Average GC compensation ranged from U$403,000 to $520,000 (AU$530-684K) depending on location with the Northeast including New York and Boston paying the most.
The study also reveals the gender pay gap with male GCs earning 6.3% more as a base salary and 31% more in bonuses than their female counterparts. The number of women surveyed was 42 compared to 126 men, which skews the data to some degree.

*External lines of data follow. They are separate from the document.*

Rh(CH2CHCH2)3 adsorbed on the Rh(211) surface by optB88-vdW//rev-vdW-DF2 (remark: the same calculation in rev-vdW-DF2 missed its lab check on binding energies; some starts fell apart, so it may be short-lived) -> harmonic Gibbs free energy of adsorption at 10 Pa and 200 °C -2.89 eV, harmonic Gibbs free energy of adsorption at 10 Pa and 300 °C -2.60 eV, harmonic Gibbs free energy of adsorption at 10 Pa and 400 °C -2.31 eV
bcc Mo(110) / about 10 Å of melt-quenched TaN / fcc Cu(111) junction, the lowest in energy of 3 small samples, listed from the bottom up, matched at 11:14 surface cells, strained by up to 1.7%, each crystal's close-packed rows turned from the last one's by 4° by r2SCAN (remark: this method missed its lab check; a learned potential made the glass) -> minimum rigid work of separation over all cuts 2.96 J/m2, work of separation with relaxation, at the weakest rigid cut 2.82 J/m2, rigid work of separation between the lower Mo and the TaN 5.21 J/m2, unrelaxed W_ad, TaN/upper Cu 3.37 J/m2
hydroxylated monoclinic ZrO2(-111), with 4.5 bridging OH per nm², band of the antisymmetric Mo-O stretch of O bonded to Mo and Zr (2 modes per cell) at the reacting site after the step O-H* + MoO2Cl2 → O-MoO2Cl* + HCl, 1.3 nm² cell by PBEsol (remark: not checked against measurements; the product may have lower forms) -> infrared intensity per cell for polarization perpendicular to the surface 37 km/mol
gaseous CFBrI2, name: bromofluorodiiodomethane by ωB97M-V//ωB97X-D3(BJ) -> proportion of I 5p character in the extra electron's orbital in the optimised anion structure 52 %, proportion of C 2s character in the extra electron's orbital in the optimised anion structure 18 %, proportion of C 2p character in the extra electron's orbital in the optimised anion structure 14 %, proportion of Br 4p character in the extra electron's orbital in the optimised anion structure 8 %, excess-electron orbital RMS radius (optimised anion) 2.4 Å
non-crystalline In–Ga–Zn oxide with [In]:[Ga]:[Zn] = 5:1:3, O atom (of a hydroxyl; neighbours In at 2.20 Å (which has 6 O), In at 2.29 Å (5 O); H at 0.982 Å; 0.98 Å from the defect) at interstitial H (charge -1; as a hydroxyl; nearest metals In at 2.5 Å, In at 2.6 Å, In at 2.6 Å, In at 2.7 Å and Zn at 3.4 Å) by r2SCAN (remark: not checked against measurements; a learned potential made the glass; it may ionize in a larger cell; metals trap two of the electrons, and in HSE06 such forms are almost never as stable as charge +1; includes a lasting rearrangement of the glass; without the cell's charged background, about 0.2 eV higher per unit of positive charge; with the core hole its sign may differ) -> O 1s binding energy shift in the initial-state approximation, relative to the O mean in the pristine film 0.44 eV, O 1s BE shift (initial state only, same atom, defective minus pristine) 1.17 eV
splitting of chemisorbed or physisorbed CH2CH into CH2* + CH* on aluminum-terminated θ-CuAl2(001) by harmonic transition-state theory on r2SCAN+rVV10//rev-vdW-DF2 (remark: the same calculation in rev-vdW-DF2 missed its lab check on barriers) -> log10 of the forward rate constant in s⁻¹ at 200 °C -4.0, log10 of the forward rate constant in s⁻¹ at 300 °C -0.9, log10 of the forward rate constant in s⁻¹ at 400 °C 1.3, log10 of the reverse rate constant in s⁻¹ at 300 °C, per site at unit coverages -6.2
CaCu5-type YCu5 by r2SCAN + Boltzmann transport (remark: this method missed its lab check) -> electron mean free path in the a direction at 295 K, as the ρλ product over the electron-phonon resistivity 11.3 nm, λ_c at 295 K, electron mean free path from (ρλ)_c/ρ_ph,c 11.2 nm, electron mean free path along [100], weighted by contribution to the current, at 295 K 11.9 nm, current-weighted average electronic mean free path in the c direction at 295 K 11.8 nm
reaction HMe-amd* → Me-amd* + H* on Si-terminated NiSi2(111), HMe-amd: N,N'-dimethylacetamidine, Me-amd: N,N'-dimethylacetamidinate by harmonic transition-state theory on r2SCAN+rVV10//rev-vdW-DF2 (remark: the same calculation in rev-vdW-DF2 missed its lab check on barriers) -> log10 of the forward rate constant in s⁻¹ at 200 °C 6.2, log10 of the forward rate constant in s⁻¹ at 300 °C 7.3, log10 of the forward rate constant in s⁻¹ at 400 °C 8.2, log10 of the reverse rate constant in s⁻¹ at 300 °C, per site at unit coverages 3.4, log10 of the reactive uptake coefficient per gas-surface collision at T = 300 °C 0.0
amorphous Al2O3 with 7.2 OH per nm², reaction AlMe3 → AlMe2* + Me* (AlMe3 = trimethylaluminium) at a full inhibitor layer of (dimethylamino)trimethylsilane (bound by SiMe3(NMe2) + H* → SiC3H9* + C2H7N; 2.7 per nm²), less one molecule per cell,, 1.11 nm² cell by rev-vdW-DF2//r2SCAN+rVV10 (remark: not checked against measurements; one patch of a glass that a learned potential made; the slab has a lower form) -> energy change of reaction from isolated reactants to adsorbed products 0.18 eV
clean Ru(0001) surface, surface Ru atom (bonded to 9 Ru, and to C of the adsorbate; level with the adsorbate-free surface's top heavy atom; one of 3 alike) beside the adsorbed product of the step GaMe3 → GaMe2* + Me*, coverage 0.99 × 10¹⁴ cm⁻² by PBEsol ΔSCF on r2SCAN+rVV10 geometries (remark: its lab check passed, but had no case like this; the product may have lower forms) -> binding energy E_b of the ruthenium 3d5/2 level with respect to the Fermi energy after calibration to one experimental line 279.81 eV, ΔE_B(Ru 3d5/2) relative to the substrate line -0.18 eV
indium phosphide, point defect Hf_In, defects of charge +1 at 1 × 10²⁰ cm⁻³, no scattering by free electrons or holes by r2SCAN + T-matrix and Boltzmann transport (remark: this method missed its lab check on dopants that give free carriers; the defect's scattering is probably a little low) -> phonon thermal conductivity at 300 K with defect-induced force-constant changes but no mass difference 34.5 W/(m K)
non-crystalline In–Ga–Zn oxide with [In]:[Ga]:[Zn] = 1:3:2, O atom (bonded to 1 In, 1 Ga and 1 Zn at 1.85 to 2.08 Å) (the lower in coupling of 2 such), melt-quench model no. 4, without defects by r2SCAN (remark: such values missed their lab check; a learned potential made the glass) -> ¹⁷O quadrupole coupling C_Q (eQV_zz/h) 4.12 MHz, η_Q 0.22
Ge(100)-(2×1):H,OH with one of each on every dimer and all OH along the same edge of the row, surface Ge atom (bonded to H and 3 Ge; 1.6 Å below the surface's top heavy atom; one of 4 alike) by r2SCAN+rVV10 -> d_Ge-H 1.54 Å, d_min(Ge–Ge) 2.44 Å, longest Ge-Ge bond distance 2.51 Å
the gas-phase reaction SiMe3(NEtMe) → SiMe3(NHMe) + C2H4 by PBE0-D3(BJ) (remark: not checked against measurements) -> single-step enthalpy barrier at 298 K 269.0 kJ mol⁻¹, single-step entropy of the transition state relative to the reactants at 298 K and 1 bar -4 J/(mol K)
vacuum-separated HfO2 (001) slab containing 6 cation planes and constructed from the non-centrosymmetric orthorhombic structure (space group Pca2_1), polar axis c, 1×2 cell, with 2 × (OH⁻ added on the positive face and H⁺ added on the negative face), doped with 1 Y for Hf and 1 interstitial H per 52 Å² cell, dopants in the outermost cation layer at the polarization's negative face by PBEsol on r2SCAN+rVV10 geometries (remark: not checked against measurements; sensitive to the arrangement of H) -> vacuum-level step change ΔΔE_vac (doped minus undoped, positive minus negative side of the polarisation) 0.16 eV
BI3 adsorbed on the Cu(111) surface by RPBE//rev-vdW-DF2 (remark: the same calculation in rev-vdW-DF2 missed its lab check; some starts fell apart, so it may be short-lived) -> adsorption energy E_ads (negative = bound) -0.33 eV, formation energy w.r.t. HI(g) + BH3(g) + H2(g) -1.79 eV
zinc oxide, point defect F_i by r2SCAN -> d_NN(F–Zn) at q = 0 1.95 Å
non-crystalline In–Ga–Zn oxide with [In]:[Ga]:[Zn] = 2:2:1, In atom (neighbours O at 2.07, 2.11, 2.11, 2.22 and 2.22 Å; nearest metal Ga at 3.27 Å; 2.59 Å from the defect) at interstitial H (charge +1; as a hydroxyl; nearest metals In at 2.6 Å, In at 2.8 Å, In at 2.9 Å, In at 3.0 Å and Ga at 3.1 Å) by HSE06 on r2SCAN geometries (remark: such values missed their lab check, which had only other elements; a learned potential made the glass; the sign means little, as η is near 1) -> ¹¹⁵In quadrupole coupling C_Q (eQV_zz/h) 195 MHz, η_Q 1
amorphous HfO2 with 6.7 OH per nm², reaction Ru(tmm)(CO)3 → Ru(tmm)(CO)2* + CO (Ru(tmm)(CO)3 = tricarbonyl(trimethylenemethane)ruthenium), 1.19 nm² cell by rev-vdW-DF2//r2SCAN+rVV10 (remark: r2SCAN+rVV10 missed its lab check on barriers; one patch of a glass that a learned potential made) -> ΔE‡ (from the adsorbed state) 1.58 eV, saddle-point energy relative to the isolated reactants 0.89 eV
ionizing electron collision that splits a free InH molecule to give H + In⁺ + 2e by B2GP-PLYP-D3(BJ)//ωB97X-D3(BJ) (remark: not checked against measurements) -> E_th (thermochemical, 0 K) 8.10 eV
a-In-Zn-O (cation ratio In:Zn = 1:5), Zn atom (bonded to 4 O; 2.71 Å from the defect) at interstitial H (charge -1; as a hydroxyl; nearest metals Zn at 2.4 Å, Zn at 2.5 Å, In at 2.6 Å, Zn at 2.7 Å and In at 2.9 Å) by r2SCAN (remark: not checked against measurements; a learned potential made the glass; it may ionize in a larger cell; metals trap two of the electrons, and in HSE06 such forms are almost never as stable as charge +1; without the cell's charged background, about 0.2 eV higher per unit of positive charge; with the core hole its sign may differ) -> Zn 1s binding energy shift in the initial-state approximation, relative to the Zn mean in the pristine film -0.19 eV, Zn 1s BE shift (initial state only, same atom, defective minus pristine) -0.01 eV
bilayer of a-SiO2 on top of a-InGaZnO4, O atom (bonded to 3 Si at 1.76 to 1.81 Å; 4.7 Å from the defect's centre; 5.7 Å into the amorphous SiO2 from the interface) at an O vacancy (charge +2; 3.0 Å into the amorphous SiO2 from the interface) in a stack by PBEsol ΔSCF on HSE06 geometries (remark: atoms' shifts narrowly missed their lab check; one small model of the interface; includes a wider rearrangement of the stack; atoms move off their sites; includes this model's interface dipole; not converged with the cell's size) -> ΔE_B(O 1s) referenced to the average line position inside the a-InGaZnO4 layer without the defect 4.34 eV, initial-state contribution to the O 1s core-level shift relative to the mean line position inside defect-free amorphous InGaZnO4 2.89 eV
gas-phase reaction SbH2(OiPr) → SbH + iPrOH by CCSD(T)//PBE0-D3(BJ) (remark: not checked against measurements) -> heat of reaction at 298 K (ΔH, negative if exothermic) 91.5 kJ mol⁻¹
the reaction CHCHCHCHCHCH* → CHCHCHCHCHC* + H* on Co(0001) by harmonic transition-state theory on r2SCAN+rVV10//rev-vdW-DF2 (remark: the same calculation in rev-vdW-DF2 missed its lab check on barriers; its magnetic state may differ from rev-vdW-DF2's) -> log10 of the forward rate constant in s⁻¹ at 200 °C 7.0, log10 of the forward rate constant in s⁻¹ at 300 °C 8.2, log10 of the forward rate constant in s⁻¹ at 400 °C 8.9, log10 of the reverse rate constant in s⁻¹ at 300 °C, per site at unit coverages 8.3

“In some cases, female GCs may assess themselves more critically than their male counterparts assess themselves, and thus rank their performance lower on various metrics that determine their bonus,” said Andrea Bricca, Partner in Major, Lindsey & Africa’s In-House Practice Group. “In other cases, we find that male GCs are more willing to work for companies with higher risks and higher rewards, such as technology startups. These factors could account for a few reasons why we’re seeing a large disparity in bonus amounts between the genders.”
New PNG partner for Allens
The Papua New Guinea practice of Allens has a new partner following the promotion of Sarah Kuman.
She makes partner after 15 years with the firm having started in the Port Moresby office as a clerk in 2002. She is a commercial lawyer specialising in resources, energy and infrastructure.
'We are delighted to be welcoming Sarah as a partner of our Papua New Guinea practice. Sarah is an outstanding practitioner who combines her technical expertise with great client relationships and a passion for the progression of women in Papua New Guinea,' said Managing Partner, Richard Spurio.
Kuman was involved in the establishment of the Papua New Guinea Women Lawyers Association.
Canadian regulator says no to capping contingency fees
The issue of contingency fees remains a hot topic not just in Australia but in other jurisdictions as litigation funding becomes more common.
The Law Society of Upper Canada, which regulates legal professionals in Ontario, has been considering how the fees should be regulated but has ruled out a cap.
Contingency fees have been allowed in Ontario since 2002 and the Society believes that they are in the public interest but also acknowledges that there must be consumer protections.
"The existence of contingency fees is critical in opening the doors to justice for all Ontarians, no matter your financial situation," says Malcolm Mercer, Chair of the Law Society's Advertising and Fee Arrangements Issues Working Group. "The recommendations transform the way contingency fees work, providing equal access to justice for all individuals, regardless of their ability to pay, while increasing clarity and visibility, and consumer protection."
The recommendations being considered are:
- The introduction of a mandatory standard contingency fee agreement;
- A 'Know Your Rights' guide for the public;
- Disclosure requirements on completion of an agreement;
- Requirement for legal professionals to publically disclose the maximum contingency fee percentage they charge by practice area; and
- New reporting information required on licensees' (lawyers and paralegals) annual reports to the Law Society.
The Society says that a cap on fees is not in the public interest as it would restrict access to legal services.
“When looking at the issue of caps, we were concerned that the unintended consequence would deny some victims benefits and reduce claims in more modest cases," says Mercer.